=== Task statement ===
Which lines run from the one containing "AsSeCl (P21/m), relaxed" to the end of the material below? Retype exactly those, both ends included, and nothing else.

=== Exercise inputs ===
Relaxed structures: AsSCl

In AsSCl, a fraction x of the S atoms was replaced by Se. Every composition used one cell of 12 atoms with 4 of these sites, and the atoms and the lattice relaxed.

AsSCl (P21/m), relaxed in r2SCAN+D3(BJ) (our DFT code):
{"group": "P2_1/m", "cell": {"a": 5.978, "b": 3.641, "c": 6.452, "beta": 90.29}, "sites": [["As", "2e", 0.4917, 0.25, 0.7778], ["Cl", "2e", 0.2215, 0.75, 0.6186], ["S", "2e", 0.2722, 0.25, 0.0699]]}

AsSCl (P21/m), relaxed in vdW-DF3-opt2 (Quantum ESPRESSO):
{"group": "P2_1/m", "cell": {"a": 5.901, "b": 3.648, "c": 6.412, "beta": 90.54}, "sites": [["As", "2e", 0.4992, 0.75, 0.7743], ["Cl", "2e", 0.2241, 0.75, 0.3943], ["S", "2e", 0.2611, 0.25, 0.9254]]}

AsSCl (P21/m), relaxed in HSE06+D3(BJ) (our DFT code):
{"group": "P2_1/m", "cell": {"a": 5.767, "b": 3.609, "c": 6.511, "beta": 90.12}, "sites": [["As", "2e", 0.4968, 0.25, 0.7797], ["Cl", "2e", 0.2216, 0.75, 0.6242], ["S", "2e", 0.2659, 0.25, 0.0637]]}

AsSCl (P21/m), relaxed in LDA (CP2K):
{"group": "P2_1/m", "cell": {"a": 5.771, "b": 3.576, "c": 6.247, "beta": 90.62}, "sites": [["As", "2e", 0.4976, 0.75, 0.7726], ["Cl", "2e", 0.2223, 0.75, 0.3989], ["S", "2e", 0.2568, 0.25, 0.9227]]}

As4SeS3Cl4 (Cm), relaxed in rVV10 (our DFT code):
{"group": "Cm", "cell": {"a": 11.821, "b": 7.51, "c": 8.801, "beta": 131.59}, "sites": [["As", "2a", 0.2185, 0, 0.2115], ["As", "2a", 0.2591, 0.5, 0.241], ["As", "4b", 0.0114, 0.2497, 0.7786], ["Cl", "2a", 0.2779, 0.5, 0.5829], ["Cl", "2a", 0.2976, 0, 0.6266], ["Cl", "4b", 0.4596, 0.2684, 0.3943], ["S", "2a", 0.2043, 0, 0.9295], ["S", "4b", 0.0422, 0.245, 0.0739], ["Se", "2a", 0.2162, 0.5, 0.9148]]}

As4SeS3Cl4 (Cm), relaxed in HSE06+D3(BJ) (our DFT code):
{"group": "Cm", "cell": {"a": 11.701, "b": 7.408, "c": 8.808, "beta": 131.44}, "sites": [["As", "2a", 0.2546, 0, 0.8032], ["As", "2a", 0.2831, 0.5, 0.7551], ["As", "4b", 0.4769, 0.2499, 0.2177], ["Cl", "2a", 0.4017, 0.5, 0.3405], ["Cl", "2a", 0.4419, 0, 0.404], ["Cl", "4b", 0.329, 0.2779, 0.6211], ["S", "2a", 0.0117, 0.5, 0.06], ["S", "4b", 0.2258, 0.2413, 0.9403], ["Se", "2a", 0.0437, 0, 0.0791]]}

As2SeSCl2 (Pm), relaxed in r2SCAN+D3(BJ) (our DFT code):
{"group": "Pm", "cell": {"a": 6.09, "b": 3.682, "c": 6.424, "beta": 90.21}, "sites": [["As", "1a", 0.4875, 0, 0.7725], ["As", "1b", 0.5042, 0.5, 0.227], ["Cl", "1a", 0.7685, 0, 0.3918], ["Cl", "1b", 0.2172, 0.5, 0.6127], ["S", "1a", 0.2778, 0, 0.0747], ["Se", "1b", 0.7448, 0.5, 0.9213]]}

As2SeSCl2 (Pm), relaxed in rVV10 (our DFT code):
{"group": "Pm", "cell": {"a": 5.967, "b": 3.745, "c": 6.555, "beta": 90.75}, "sites": [["As", "1a", 0.5062, 0, 0.2289], ["As", "1b", 0.5027, 0.5, 0.7733], ["Cl", "1a", 0.7807, 0, 0.5989], ["Cl", "1b", 0.2341, 0.5, 0.401], ["S", "1b", 0.7358, 0.5, 0.0783], ["Se", "1a", 0.2404, 0, 0.9195]]}

As2SeSCl2 (Pm), relaxed in vdW-DF3-opt2 (Quantum ESPRESSO):
{"group": "Pm", "cell": {"a": 5.983, "b": 3.69, "c": 6.441, "beta": 90.52}, "sites": [["As", "1a", 0.5059, 0, 0.2299], ["As", "1b", 0.5026, 0.5, 0.7712], ["Cl", "1a", 0.7789, 0, 0.599], ["Cl", "1b", 0.2351, 0.5, 0.4019], ["S", "1b", 0.7349, 0.5, 0.0782], ["Se", "1a", 0.2426, 0, 0.9198]]}

As2SeSCl2 (Pm), relaxed in HSE06+D3(BJ) (our DFT code):
{"group": "Pm", "cell": {"a": 5.929, "b": 3.649, "c": 6.401, "beta": 90.15}, "sites": [["As", "1a", 0.4893, 0, 0.7724], ["As", "1b", 0.5021, 0.5, 0.2269], ["Cl", "1a", 0.7703, 0, 0.3891], ["Cl", "1b", 0.2151, 0.5, 0.6152], ["S", "1a", 0.2734, 0, 0.0721], ["Se", "1b", 0.7498, 0.5, 0.9244]]}

As2SeSCl2 (Pm), relaxed in LDA (CP2K):
{"group": "Pm", "cell": {"a": 5.829, "b": 3.623, "c": 6.304, "beta": 90.49}, "sites": [["As", "1a", 0.5073, 0, 0.231], ["As", "1b", 0.5013, 0.5, 0.7704], ["Cl", "1a", 0.78, 0, 0.5951], ["Cl", "1b", 0.2339, 0.5, 0.4053], ["S", "1b", 0.74, 0.5, 0.0797], ["Se", "1a", 0.2375, 0, 0.9185]]}

As4Se3SCl4 (Cm), relaxed in rVV10 (our DFT code):
{"group": "Cm", "cell": {"a": 12.018, "b": 7.536, "c": 8.826, "beta": 131.83}, "sites": [["As", "2a", 0.2566, 0.5, 0.7666], ["As", "2a", 0.2639, 0, 0.7748], ["As", "4b", 0.4883, 0.2478, 0.2308], ["Cl", "2a", 0.2072, 0, 0.3998], ["Cl", "2a", 0.2137, 0.5, 0.4056], ["Cl", "4b", 0.0356, 0.2521, 0.5968], ["S", "2a", 0.3006, 0, 0.0811], ["Se", "2a", 0.2869, 0.5, 0.084], ["Se", "4b", 0.4617, 0.2517, 0.9164]]}

As4Se3SCl4 (Cm), relaxed in HSE06+D3(BJ) (our DFT code):
{"group": "Cm", "cell": {"a": 11.974, "b": 7.427, "c": 8.787, "beta": 132.66}, "sites": [["As", "2a", 0.2188, 0.5, 0.2443], ["As", "2a", 0.2443, 0, 0.2133], ["As", "4b", 0.0184, 0.2503, 0.7747], ["Cl", "2a", 0.0541, 0, 0.5914], ["Cl", "2a", 0.0834, 0.5, 0.6366], ["Cl", "4b", 0.1729, 0.2743, 0.385], ["S", "2a", 0.4876, 0.5, 0.9322], ["Se", "2a", 0.4548, 0, 0.9136], ["Se", "4b", 0.2871, 0.2495, 0.0746]]}

AsSeCl (P21/m), relaxed in vdW-DF3-opt2 (Quantum ESPRESSO):
{"group": "P2_1/m", "cell": {"a": 6.052, "b": 3.735, "c": 6.49, "beta": 91.04}, "sites": [["As", "2e", 0.4977, 0.75, 0.7667], ["Cl", "2e", 0.2311, 0.75, 0.4047], ["Se", "2e", 0.247, 0.25, 0.9149]]}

=== Exercise solution ===
AsSeCl (P21/m), relaxed in vdW-DF3-opt2 (Quantum ESPRESSO):
{"group": "P2_1/m", "cell": {"a": 6.052, "b": 3.735, "c": 6.49, "beta": 91.04}, "sites": [["As", "2e", 0.4977, 0.75, 0.7667], ["Cl", "2e", 0.2311, 0.75, 0.4047], ["Se", "2e", 0.247, 0.25, 0.9149]]}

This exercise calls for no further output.